The Qur’an – a living miracle
The Qur’an is no ordinary book of fact or fiction. It is a living communication to
humankind by our Creator, intended as a guidance for life, akin to an instruction manual or a travel guide. It helps us find our way, but it does not do the travelling for us. There were numerous revelations prior to the Qur’an, and fragments of those scriptures are still available today, like the Psalms of David (the Zabur of Daud), the Torah (Taurat, the book given to Moses/Musa), or the original gospel of Jesus (the Injil of Isa). However, none of those were recorded in writing at the time of their revelation, and in the process of oral narration, codification and translation, they underwent plenty of alterations and large parts were lost forever. The Qur’an, on the other hand, was preserved in writing each time as and when it was revealed.
The Qur’an
is in Arabic, a Semitic language with an immaculately
preserved syntactical structure, which has led many people to
claim that it is not only the language of the people Muhammad
– peace be with him – was sent to as a messenger, but the
original language of mankind. Because the Qur’an, once
revealed, codified the Arabic language, it has remained
virtually unchanged, and the classical Arabic of the Qur’an is
still easy to comprehend for a speaker of modern Arabic.

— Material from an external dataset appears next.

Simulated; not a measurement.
{"formula": "LaPdScSe3", "space_group": "P2_1/m", "property": "relaxed structure and formation energy", "method": {"name": "r²SCAN", "program": "dft", "known_error": "On compounds other than oxides and halides in our tests, it missed measured formation enthalpies by 0.06 eV per atom and volumes by 1.6% on average. Its competing phases and elements may have used any of our builds. Put on one zero, their energies agreed within 0.13 meV per atom in nine of ten, but about one magnetic run in fifty ended in another state."}, "notes": ["A learned potential took the relaxation's first steps, and DFT finished it. No distortion of lower symmetry was looked for, except any that an order of spins or orbitals brings, so the crystal may be unstable against one.", "The hull is built from a list of measured and predicted phases of these elements, in the same method. Most of those were relaxed by a learned potential and then loosely by DFT, which in a few left the potential's cell as it was.", "In our tests the cohesive energies of 22 transition metals missed by 0.4 eV per atom on average, and a compound carries its elements' errors in proportion.", "A label such as Se1 counts that element's sites, in the structure's order.", "Our list of phases has no other structure of this formula, so none was compared."], "caution": "Some of these results are doubtful; see the notes after them.", "structure": {"cell": {"a": 7.57, "b": 3.976, "c": 9.378, "beta": 105.2}, "sites": [["La", "2e", 0.2262, 0.25, 0.2886], ["Pd", "2e", 0.0987, 0.25, 0.5985], ["Sc", "2e", 0.6908, 0.25, 0.1728], ["Se", "2e", 0.0747, 0.25, 0.8612], ["Se", "2e", 0.5723, 0.25, 0.8643], ["Se", "2e", 0.7027, 0.25, 0.4601]], "relaxed_in": "r²SCAN", "before_relaxation": {"source": "a calculated one from the Alexandria database", "space_group": "P2_1/m", "cell": {"a": 7.562, "b": 3.978, "c": 9.411, "beta": 104.66}, "sites": [["La", "2e", 0.2221, 0.25, 0.2878], ["Pd", "2e", 0.1003, 0.25, 0.5992], ["Sc", "2e", 0.6888, 0.25, 0.1732], ["Se", "2e", 0.0752, 0.25, 0.863], ["Se", "2e", 0.5746, 0.25, 0.8644], ["Se", "2e", 0.7008, 0.25, 0.4607]]}}, "values": {"formation_energy_eV_per_atom": -1.776, "energy_above_hull_meV_per_atom": 40, "cohesive_energy_eV_per_atom": 5.05, "band_gap_eV": 0.0, "states_at_fermi_level_per_eV_per_atom": 0.04, "unenhanced_sommerfeld_coefficient_mJ_per_K2_per_mol_of_atoms": 0.08, "density_g_per_cm3": 6.43, "volume_Å3_per_atom": 22.7, "magnetic_order": "none", "dimensions_of_bonding": 3, "is_polar": false, "nearest_neighbours_Å": {"Pd–Se": 2.52, "Sc–Se": 2.67, "La–Se": 3.02}, "neighbours": {"La": "8 Se (6 at 3.02 to 3.08 and 2 at 3.54 to 3.87 Å), 3 Pd (1 at 3.29 and 2 at 3.53 Å), 2 Sc at 3.91 and 3.94 Å and 2 La at 3.98 Å", "Pd": "4 Se (1 at 2.52, 2 at 2.64 and 1 at 2.94 Å), 2 Pd at 2.85 Å, 2 Sc at 3.05 Å and 3 La (1 at 3.29 and 2 at 3.53 Å)", "Sc": "6 Se at 2.67 to 2.80 Å and 2 Pd at 3.05 Å [ScSe₆ octahedron, angles 81 to 105°]", "Se1": "1 Pd at 2.52 Å, 2 Sc at 2.74 Å and 3 La (2 at 3.07 and 1 at 3.87 Å)", "Se2": "3 Sc (2 at 2.77 and 1 at 2.80 Å) and 2 La at 3.08 Å", "Se3": "3 Pd (2 at 2.64 and 1 at 2.94 Å), 1 Sc at 2.67 Å and 3 La (2 at 3.02 and 1 at 3.54 Å)"}, "shortest_distances_of_other_pairs_Å": {"Sc–Sc": 3.98}, "lowest_mixture_of_other_formulas": [{"formula": "LaScSe3", "space_group": "Pnma", "share_of_atoms": 0.744, "formation_energy_eV_per_atom": -2.178, "structure_is_from": "our own calculations"}, {"formula": "ScPd8", "space_group": "I4/mmm", "share_of_atoms": 0.107, "formation_energy_eV_per_atom": -0.417, "structure_is_from": "Alexandria"}, {"formula": "Pd4Se", "space_group": "P-42_1c", "share_of_atoms": 0.089, "formation_energy_eV_per_atom": -0.174, "structure_is_from": "the Materials Project"}, {"formula": "La3ScSe6", "space_group": "Pnnm", "share_of_atoms": 0.059, "formation_energy_eV_per_atom": -2.268, "structure_is_by_analogy": true}], "energy_above_that_mixture_meV_per_atom": 40}, "notes_on_the_results": {"notes": ["The states at the Fermi level are averaged over about 0.1 eV. Its bands overlap so little that this average may be what gives it most of them, so they and the Sommerfeld coefficient are only rough.", "Through its 8 Se, La shares faces with 2 La and 1 Sc, edges with 4 La, 3 Pd and 3 Sc, and corners with 6 Pd and 6 Sc. Through its 4 Se, Pd shares edges with 3 La, 2 Pd and 2 Sc, and corners with 6 La, 2 Pd (Pd–Se–Pd 98°) and 1 Sc. Through its 6 Se, Sc shares a face with 1 La, edges with 3 La, 2 Pd and 4 Sc, and corners with 6 La and 1 Pd.", "The formation energy is relative to double hcp La, fcc Pd (ferromagnetic in r²SCAN, unlike the real metal; the moments lower that metal by about 10 meV per Pd atom), hcp Sc (ferromagnetic in r²SCAN, unlike the real metal; the moments lower that metal by about 40 meV per Sc atom) and trigonal Se.", "No lower state came from starting with parallel spins.", "It has no gap, as the valence and conduction bands overlap, by at least 0.06 eV.", "Its bands, in r²SCAN, touch or overlap only slightly, and that functional can close a real gap."]}, "run_times": {"relaxation_and_ground_state": ["The learned potential PET-MAD, first guess at the structure, which DFT may not use (12 atoms): 10 s on 4 vCPUs (Intel Xeon).", "r²SCAN single point, 2 runs (12 atoms): 18 s (120 k-points, light settings) and 21 s (36 k-points, spin-polarised) on 4 vCPUs (AMD EPYC).", "r²SCAN single point, 3 runs (12 atoms): from 11 s (120 k-points, spin-polarised, light settings) to 19 s (320 k-points) on 16 vCPUs (AMD EPYC), summing to 43 s.", "r²SCAN relaxation (12 atoms, 150 k-points, 7 steps): 22 s on 16 vCPUs (AMD EPYC).", "r²SCAN single point with band energies, 2 runs (12 atoms, 168 k-points): 9 s (bands at 20 k-points) and 22 s (bands at 253 k-points) on 16 vCPUs (AMD EPYC).", "Together these used 29 vCPU-minutes."]}}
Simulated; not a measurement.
{"formula": "Sr5Bi2Te2S6", "space_group": "P-3m1", "property": "infrared spectrum", "method": {"name": "r²SCAN+rVV10, from the harmonic vibrations at Γ and the Born charges, with the response to a field in r²SCAN", "program": "dft", "known_error": "In our tests of r²SCAN on 200 measured infrared and Raman lines of 41 crystals, half of the frequencies were within 1.6% and nine in ten within 7%, soft ones worst, but no intensity was compared with a measurement."}, "notes": ["By symmetry, the optical modes are 7A1g + 7Eg, seen in Raman spectra alone; and 7A2u + 7Eu, seen in infrared spectra alone.", "Only a few kinds of bond are examined in naming a mode's motion, so it may also stretch others.", "The lines are at their harmonic, transverse frequencies. Stability away from Γ wasn't calculated. Intensities are areas, averaged over directions and for a mole of the formula as it's written. A relative one has the largest as 100, and is null where symmetry forbids the line. Brackets give the direction of the field that is absorbed. Only the main shares of the kinetic energy are given.", "The remaining notes are on the crystal's structure and ground state.", "The ground state's two gaps alone don't show whether spin–orbit coupling has inverted the bands.", "Without spin–orbit coupling, the gap in r²SCAN+rVV10 of a compound of Pb, Bi or Po can be far wider than the real one, as it is in PbTe and Bi₂Te₃.", "With spin–orbit coupling a gap in r²SCAN+rVV10 is usually too narrow, unless the bands are inverted, so it needn't be nearer the real one than the gap without."], "caution": "Some of these results are doubtful; see the notes after them.", "structure": {"cell": {"a": 4.259, "c": 27.577}, "sites": [["Sr", "1a", 0, 0, 0], ["Sr", "2d", "1/3", "2/3", 0.1258], ["Sr", "2d", "1/3", "2/3", 0.7483], ["Bi", "2c", 0, 0, 0.3782], ["Te", "2d", "1/3", "2/3", 0.5577], ["S", "2c", 0, 0, 0.1887], ["S", "2d", "1/3", "2/3", 0.3132], ["S", "2d", "1/3", "2/3", 0.9371]], "relaxed_in": "r²SCAN+rVV10", "starting_structure": "a calculated one, made by putting other elements into a structure from the Materials Project or the Crystallography Open Database and relaxing it with the learned potential PET-OMat"}, "values": {"infrared_active_lines": 14, "strongest_line_cm-1": 191, "its_intensity_km_per_mol": 1858, "total_intensity_km_per_mol": 6692, "highest_polar_longitudinal_frequency_cm-1": 290, "lines": [{"frequency_cm-1": 19, "symmetry": "Eg", "relative_intensity": null, "raman_active": true, "kinetic_energy": "Bi 59%, Te 26%"}, {"frequency_cm-1": 31, "symmetry": "Eu (⊥ c)", "relative_intensity": 5, "raman_active": false, "kinetic_energy": "Sr 42%, Bi 34%"}, {"frequency_cm-1": 32, "symmetry": "A1g", "relative_intensity": null, "raman_active": true, "kinetic_energy": "Bi 48%, Te 28%"}, {"frequency_cm-1": 50, "symmetry": "A2u (∥ c)", "relative_intensity": 0, "raman_active": false, "kinetic_energy": "Sr 44%, Bi 22%, Te 18%"}, {"frequency_cm-1": 51, "symmetry": "Eg", "relative_intensity": null, "raman_active": true, "kinetic_energy": "Sr 65%, S 20%"}, {"frequency_cm-1": 70, "symmetry": "Eu (⊥ c)", "relative_intensity": 16, "raman_active": false, "kinetic_energy": "Sr 71%, S 19%"}, {"frequency_cm-1": 83, "symmetry": "A1g", "relative_intensity": null, "raman_active": true, "kinetic_energy": "Sr 61%, S 19%"}, {"frequency_cm-1": 89, "symmetry": "Eg", "relative_intensity": null, "raman_active": true, "kinetic_energy": "Sr 79%"}, {"frequency_cm-1": 100, "symmetry": "Eu (⊥ c)", "relative_intensity": 26, "raman_active": false, "kinetic_energy": "Sr 57%, Te 26%"}, {"frequency_cm-1": 107, "symmetry": "Eu (⊥ c)", "relative_intensity": 20, "raman_active": false, "kinetic_energy": "Sr 49%, Te 39%"}, {"frequency_cm-1": 109, "symmetry": "Eg", "relative_intensity": null, "raman_active": true, "kinetic_energy": "Te 65%, Bi 22%", "motion": "stretches Bi–Te"}, {"frequency_cm-1": 114, "symmetry": "A2u (∥ c)", "relative_intensity": 0, "raman_active": false, "kinetic_energy": "Sr 71%, S 20%"}, {"frequency_cm-1": 144, "symmetry": "A1g", "relative_intensity": null, "raman_active": true, "kinetic_energy": "Sr 65%, Te 17%, S 16%"}, {"frequency_cm-1": 157, "symmetry": "A2u (∥ c)", "relative_intensity": 2, "raman_active": false, "kinetic_energy": "Te 52%, Bi 37%", "motion": "stretches Bi–Te"}, {"frequency_cm-1": 161, "symmetry": "A1g", "relative_intensity": null, "raman_active": true, "kinetic_energy": "Te 43%, Bi 38%, Sr 17%", "motion": "stretches Bi–Te"}, {"frequency_cm-1": 172, "symmetry": "A2u (∥ c)", "relative_intensity": 2, "raman_active": false, "kinetic_energy": "Sr 84%"}, {"frequency_cm-1": 179, "symmetry": "Eu (⊥ c)", "relative_intensity": 84, "raman_active": false, "kinetic_energy": "S 83%", "motion": "stretches Sr–S"}, {"frequency_cm-1": 180, "symmetry": "Eg", "relative_intensity": null, "raman_active": true, "kinetic_energy": "S 85%", "motion": "stretches Sr–S"}, {"frequency_cm-1": 191, "symmetry": "Eu (⊥ c)", "relative_intensity": 100, "raman_active": false, "kinetic_energy": "S 76%, Sr 24%", "motion": "stretches Sr–S"}, {"frequency_cm-1": 191, "symmetry": "Eg", "relative_intensity": null, "raman_active": true, "kinetic_energy": "S 83%, Sr 17%", "motion": "stretches Sr–S"}, {"frequency_cm-1": 192, "symmetry": "Eg", "relative_intensity": null, "raman_active": true, "kinetic_energy": "S 93%", "motion": "stretches Sr–S"}, {"frequency_cm-1": 192, "symmetry": "Eu (⊥ c)", "relative_intensity": 2, "raman_active": false, "kinetic_energy": "S 88%", "motion": "stretches Sr–S"}, {"frequency_cm-1": 198, "symmetry": "A2u (∥ c)", "relative_intensity": 99, "raman_active": false, "kinetic_energy": "S 72%, Sr 27%", "motion": "stretches Sr–S"}, {"frequency_cm-1": 249, "symmetry": "A1g", "relative_intensity": null, "raman_active": true, "kinetic_energy": "S 97%", "motion": "stretches Sr–S"}, {"frequency_cm-1": 256, "symmetry": "A2u (∥ c)", "relative_intensity": 4, "raman_active": false, "kinetic_energy": "S 88%", "motion": "stretches Sr–S"}, {"frequency_cm-1": 264, "symmetry": "A1g", "relative_intensity": null, "raman_active": true, "kinetic_energy": "S 83%, Sr 17%", "motion": "stretches Sr–S"}, {"frequency_cm-1": 277, "symmetry": "A2u (∥ c)", "relative_intensity": 0, "raman_active": false, "kinetic_energy": "S 77%, Sr 23%", "motion": "stretches Sr–S"}, {"frequency_cm-1": 284, "symmetry": "A1g", "relative_intensity": null, "raman_active": true, "kinetic_energy": "S 75%, Sr 25%", "motion": "stretches Sr–S"}]}, "ground_state": {"method": "r²SCAN+rVV10", "program": "dft", "energy_above_hull_meV_per_atom": 9, "magnetic_order": "none"}, "notes_on_the_results": {"notes": ["The second strongest line, at 198 cm⁻¹, is 99% as strong as the strongest, so a small error could make them change places.", "The Born charges, as means over directions and each element's atoms, are 2.55 for Sr, 4.06 for Bi, −1.72 for Te and −2.91 for S. A line's dipole needn't follow from the mean Born charges, since their principal values run from 1.49 to 5.34 for Bi, from −2.38 to −0.38 for Te and from −4.03 to −2.36 for S.", "The lowest vibration at Γ, at 19 cm⁻¹, is too near zero to tell whether the crystal would distort.", "Spin–orbit coupling more than halves the gap in r²SCAN+rVV10, so these values, which leave it out, may be far off."]}, "run_times": {"this_property": ["r²SCAN+rVV10 finite-difference Γ-point phonons with their ground state, 2 runs (15 atoms): 2.1 min (144 k-points) and 4.0 min (288 k-points) on 16 vCPUs (AMD EPYC).", "r²SCAN DFPT permittivity and Born charges with their ground state (15 atoms, 144 k-points, further k-points of its own for the field's response): 58 s on 16 vCPUs (AMD EPYC).", "Together these used 1.9 vCPU-hours."]}}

Furthermore, the Qur’an uses a fairly simple language which
permits readers of all educational backgrounds to feel
comfortable and take from it. Nonetheless, a deeper study
reveals several layers of meaning in each Ayah (verse,
literally: sign) of the Qur’an, so that the same sentence,
whilst fitting well within its context, also imparts knowledge
and information about numerous other issues, personal, social,
metaphysic, and so on. Because of this inimical style, which
in addition has undeniable poetic qualities, the Qur’an
contains the challenge that nobody, even with the most
advanced help systems available, can ever produce a single
Surah (chapter) like it. Those who have tried have failed
utterly for yet another reason: The Qur’an was not written,
edited, and eventually published as is the case with other
books. It was revealed portion for portion over a period of 23
years. Each sentence or passage related to a particular event
at the time and made sense to the people who heard it for the
first time. However, the verses were assigned a particular
order by Muhammad, following the instructions of the angel of
revelation, Gabriel (Jibril), and this order is not
chronological, yet anybody who reads the Qur’an today, with
its verses in a totally different order than the one in which
they were originally revealed, still finds that the sequence
makes perfect sense. So there is the challenge: Write a book
made up of contemporary comments over a period of more than
two decades, re-arrange them continuously all along until you
end up with a whole book which has a flowing narrative and is
well interconnected. It can’t be done.
To
complement the miracle, the Qur’an contains knowledge of the
past and the future which was not available at the time of its
revelation. For example, it mentions that the body of the
pharaoh of the Exodus would be preserved as a sign for future
generations, yet it was mummified one and a half millennia
before Muhammad on a different continent and not discovered
until one and a half millennia afterwards. The Qur’an also
contains most accurate scientific descriptions of the
embryonic stages of human development in the womb or of the
orbital movements of planets, all of which was undiscovered
for many more centuries to come. In fact, the scientific
encouragement of the Qur’an, which resulted in the flourishing
Muslim rule over Andalusia in Spain until eradicated by the
Inquisition, gave birth to the age of enlightenment in Europe
which eventually succeeded in spite of the Roman Church’s
opposition. The social and political concepts of the Qur’an
were equally advanced: It liberated women from being in the
possession of men to being full members of society with
property rights and the right to choose their own husbands,
and Surah at-Taubah (Repentance) contains the first ever
constitution of a state, in this case the city state of
Madinah, half a millennium before King John, for example,
granted limited rights to his subjects in Magna Carta. The
concepts contained in the Qur’an are so revolutionary that it
is not surprising that the Islamic faith conquered the ancient
world in the shortest possible space of time, putting in the
shade the great, but corrupt Persian and East Roman Empires,
and once again, as these Qur’anic truths are being
re-discovered, these ideals provide a balanced and
increasingly attractive alternative to the failed ideologies
of communism and capitalism.
For people
brought up in a Christian or secular tradition, the concept of
verbal revelation, that God speaks to man through an angel, is
a difficult one. Christianity only concedes that there may be
divine inspiration, which makes revelation not much different
from intuition. However, the concept of verbal revelation was
generally accepted prior to the establishment of the Christian
Church. God spoke to Moses and dictated the Ten Commandments.
He also told him that there would be raised amongst his
brethren (that is the Ishmaelites or Arabs who are the
brothers of the Israelites or Hebrews) a prophet like him
(that is one who will receive such revelation and be a
law-giver). This prophet must undoubtedly be Muhammad, for
Jesus only came to confirm the law, not to change it.